Wilson, though, says he’s had a surprisingly rapid recovery and will play Sunday against the Los Angeles Rams.

While Wilson may not be 100 percent, another body part could loom just as large for the Seahawks against the Rams — their collective head.


Seahawks @ L.A. Rams, 1:05 p.m., Ch. 13

Something has to explain what has been one of the odder series in the NFL the last four years, with the Rams and Seahawks splitting eight games during a time when Los Angeles hasn’t had a winning record while Seattle has emerged as one of the elite teams in the NFL.

Consider that Seattle is 42-14 against the rest of the NFL since 2012 while going 4-4 against the Rams, losing three of the last four.

Searching this week for an answer, Seattle center Justin Britt said that maybe at least one Los Angeles player — standout defensive tackle Aaron Donald — causes some Seahawks to play mind games with themselves.

“Aaron Donald is obviously one of the best defensive tackles in the game,’’ Britt said. “But I feel like he gets respectively in people’s heads and they play fearfully just because of his resume and what’s he done, and if you are going against him and you don’t trust yourself you’ll fight that feeling of not wanting to be a part of his resume. So you can’t let that be in your head while you are going against him.
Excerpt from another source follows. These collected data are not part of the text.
When the band of the Mo-F stretch of F bonded to Mo (one mode per cell) at the reacting site after the step O-MoF5* + H2O → O-MoF4(OH)* + HF (earlier: MoF6 binds at O-H and loses F as HF) on hydroxylated α-Al2O3(0001), with 15.3 bridging OH per nm² (1.4 nm² cell) is calculated with rev-vdW-DF2 (remark: the product may have lower forms), the average bond length for the stretching mode is 1.864 Å.
When the band of the O-H stretch of hydrogen-bonded OH bonded to Si (one mode per cell) at the reacting site before the step O-H* + O-HfCl3* → (O)2HfCl2* + HCl (earlier: HfCl4 binds at O-H and loses Cl as HCl) on a-SiO2 (4.1 OH/nm²) (supercell cross-section 1.5 nm²) is calculated with r2SCAN+rVV10 (remark: one small patch, and a learned potential made the glass), the average bond length for the stretching mode is 0.975 Å, the bond-projected interatomic force constant in Cartesian coordinates is 43.5 eV/Å² and the H-bond contact distance between H and O is 1.84 Å.
When the band of the Si-H stretch of SiH bonded to two Ge (one mode per cell) at the reacting site after the step H* + H* → H2(g) (with both atoms from the first of two neighbouring top atoms that aren't dimerised (SiH-H and SiH-H); each site atom also has an outer H) on H-covered Ge(001)-2×1, with its top layer of Si (supercell cross-section 2.6 nm²) is calculated with rev-vdW-DF2 (remark: the product may have lower forms), the average bond length for the stretching mode is 1.506 Å.
When the band of the N-C stretch of CH2 bonded to C and N (mixed with the N-C stretch of CH3 bonded to N; skeletal bend at Hf bonded to three N and Si; the higher in wavenumber of 2 such; 3 modes per cell) at the reacting site after the step Si-H* + Hf(NEtMe)4 → Si-Hf(NEtMe)3* + HNEtMe on Si(100)-(2×1)-H phase with all dimers doubly occupied as H–Si–Si–H (supercell cross-section 1.2 nm²) is calculated with DFT-PBEsol (remark: the product may have lower forms), the average bond length for the stretching mode is 1.449 Å.
We ran rev-vdW-DF2 on the band of the Si-N stretch of NH2 bonded to Si (mixed with the motion of the slab's own bonds; one mode per cell) at the reacting site before the step N-H* + SiMe3Cl → N-SiMe2Cl* + CH4 on NH2/NH-terminated β-Si3N4(0001) (6.0 NH2 nm⁻², 6.0 NH nm⁻²) (supercell cross-section 1.5 nm²) and found that its average bond length for the stretching mode is 1.741 Å.
When the band of the N-H stretch of NH bonded to N and two Ru (one mode per cell) at the reacting site after the step N2H4 → NHNH2* + H* (N2H4 dissociates at a bond to H) on Ru(0001) (clean) (supercell cross-section 1.0 nm²) is calculated with DFT-PBEsol (remark: the product may have lower forms), the average bond length for the stretching mode is 1.029 Å.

You’ve just got to go out there and play free.’’

Who knows how much any Donald intimidation factor has really impacted games the past two seasons (Donald is entering his third season).

But certainly something has been out of whack when the two teams have played the last few seasons from a Seahawks perspective.

Most notable is that the Rams’ defensive line — Donald, tackle Michael Brockers and end Robert Quinn — just seems to have its way with the Seahawks, having sacked Wilson 35 times, the most of any NFL team, including 10 in two games last season.

With Wilson potentially less mobile than usual, a rebuilt Seattle offensive line will obviously have to up its game from a somewhat ragged showing against Miami.

But the Seahawks could also call on even more of their quick passing game to try to neutralize the rush and take advantage of a porous Los Angeles secondary, as well as also try to lean on their running game, with Thomas Rawls back in the starting lineup after playing behind Christine Michael last week in the opener.

“They match up really well against us,’’ said offensive coordinator Darrell Bevell. “In the past they’ve just had a nice game plan. Their front seven is very strong.’’

Many of the games against the Rams, though, have also turned on odd plays.

The Rams returned a punt 75 yards for a touchdown in the opener last season, while returning a fumble for a touchdown in a 23-17 win in Seattle last Dec. 27. The Rams have also used a fake field goal and a trick-play punt return to key wins against Seattle in earlier seasons.

“It’s two good defenses and then they always have a great game plan when they play us,’’ said safety Earl Thomas. “Especially on special teams, too. They’re going to bring out the trick plays — they got us in the past.”

All of that history is why the last thing that will happen — if it’s ever a worry for the Seahawks under Pete Carroll — is Seattle looking past the Rams, despite L.A.’s stumble out of the gate last Monday night in a 28-0 loss to the 49ers.

There is also the matter that this is the Rams’ first regular-season game since moving back to Los Angeles, with 92,000 or so fans expected, as well as the fact that it marks something of a homecoming for Carroll (who coached USC in the same stadium from 2001-09) as well as some prominent Seattle players from the area such as cornerback Richard Sherman and linebacker Bobby Wagner.

The numbers suggest that a Ram offense sticking for now with journeyman Case Keenum at quarterback won’t score much against the Seahawks.

But then, things rarely seem to pencil out as expected when these two teams get together.

To Wilson, though, the equation this week might be pretty simple.

“That’s where most games are won, up front, offensive line and defensive line,’’ he said. “You’ve got to do a great job up front, and we’ll see what happens.”